Task details
Look over the lines below. Report each one that includes the string "PBEsol".

Top of Study material

Relaxed structures: Si2CGe

One point defect at a time was put into Si2CGe: Si-on-C antisite; Si vacancy (3-fold site). The perfect cell has 32 atoms. Its lattice was held, and the atoms relaxed.

A neutral Si-on-C antisite in Si2CGe (P63mc), 32-atom cell, relaxed in PBEsol (GPAW):
{"group": "P3m1", "cell": {"a": 6.871, "c": 11.86}, "sites": [["C", "1b", "1/3", "2/3", 0.2518], ["C", "3d", 0.0057, 0.5029, 0.7475], ["C", "3d", 0.3359, 0.1679, 0.2498], ["Ge", "1c", "2/3", "1/3", 0.002], ["Ge", "1c", "2/3", "1/3", 0.5084], ["Ge", "3d", 0.1677, 0.3354, 0.5027], ["Ge", "3d", 0.176, 0.352, 0.012], ["Si", "1a", 0, 0, 0.7536], ["Si", "1a", 0, 0, 0.9441], ["Si", "1b", "1/3", "2/3", 0.4089], ["Si", "1c", "2/3", "1/3", 0.205], ["Si", "1c", "2/3", "1/3", 0.7089], ["Si", "3d", 0.0007, 0.5003, 0.9082], ["Si", "3d", 0.1698, 0.3397, 0.2098], ["Si", "3d", 0.1848, 0.3695, 0.7006], ["Si", "3d", 0.3366, 0.1683, 0.4111]]}

A neutral Si-on-C antisite in Si2CGe (P63mc), 32-atom cell, relaxed in LDA (CP2K):
{"group": "P3m1", "cell": {"a": 6.809, "c": 11.683}, "sites": [["C", "1b", "1/3", "2/3", 0.2521], ["C", "3d", 0.0067, 0.5033, 0.7484], ["C", "3d", 0.3354, 0.1677, 0.2506], ["Ge", "1c", "2/3", "1/3", 0.0008], ["Ge", "1c", "2/3", "1/3", 0.5065], ["Ge", "3d", 0.1682, 0.3363, 0.502], ["Ge", "3d", 0.1749, 0.3497, 0.0107], ["Si", "1a", 0, 0, 0.7535], ["Si", "1a", 0, 0, 0.9447], ["Si", "1b", "1/3", "2/3", 0.4099], ["Si", "1c", "2/3", "1/3", 0.2043], ["Si", "1c", "2/3", "1/3", 0.7068], ["Si", "3d", 0.0011, 0.5005, 0.9101], ["Si", "3d", 0.1695, 0.3391, 0.2083], ["Si", "3d", 0.1842, 0.3685, 0.7001], ["Si", "3d", 0.3355, 0.1677, 0.4128]]}

A neutral Si vacancy (3-fold site) in Si2CGe (P63mc), 32-atom cell, relaxed in PBEsol (GPAW):
{"group": "P3m1", "cell": {"a": 6.871, "c": 11.86}, "sites": [["C", "1b", "1/3", "2/3", 0.7467], ["C", "1c", "2/3", "1/3", 0.2509], ["C", "3d", 0.1639, 0.3278, 0.2485], ["C", "3d", 0.3483, 0.1742, 0.7417], ["Ge", "1a", 0, 0, 0.6642], ["Ge", "1a", 0, 0, 0.995], ["Ge", "3d", 0.0226, 0.5113, 0.4959], ["Ge", "3d", 0.5015, 0.003, 0.0048], ["Si", "1a", 0, 0, 0.1968], ["Si", "1b", "1/3", "2/3", 0.9072], ["Si", "1c", "2/3", "1/3", 0.4128], ["Si", "3d", 0.0017, 0.5009, 0.2089], ["Si", "3d", 0.1247, 0.2493, 0.4106], ["Si", "3d", 0.3375, 0.1688, 0.9001], ["Si", "3d", 0.5035, 0.0069, 0.6985]]}

A neutral Si vacancy (3-fold site) in Si2CGe (P63mc), 32-atom cell, relaxed in LDA (CP2K):
{"group": "P3m1", "cell": {"a": 6.809, "c": 11.683}, "sites": [["C", "1b", "1/3", "2/3", 0.7473], ["C", "1c", "2/3", "1/3", 0.2503], ["C", "3d", 0.1637, 0.3274, 0.2482], ["C", "3d", 0.3491, 0.1745, 0.7429], ["Ge", "1a", 0, 0, 0.6654], ["Ge", "1a", 0, 0, 0.9933], ["Ge", "3d", 0.0174, 0.5087, 0.496], ["Ge", "3d", 0.5013, 0.0027, 0.0033], ["Si", "1a", 0, 0, 0.1942], ["Si", "1b", "1/3", "2/3", 0.9087], ["Si", "1c", "2/3", "1/3", 0.4126], ["Si", "3d", 0.0013, 0.5007, 0.207], ["Si", "3d", 0.1262, 0.2525, 0.4114], ["Si", "3d", 0.3369, 0.1684, 0.9021], ["Si", "3d", 0.5036, 0.0072, 0.6987]]}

Bottom of Study material

Finished task
A neutral Si-on-C antisite in Si2CGe (P63mc), 32-atom cell, relaxed in PBEsol (GPAW):
A neutral Si vacancy (3-fold site) in Si2CGe (P63mc), 32-atom cell, relaxed in PBEsol (GPAW):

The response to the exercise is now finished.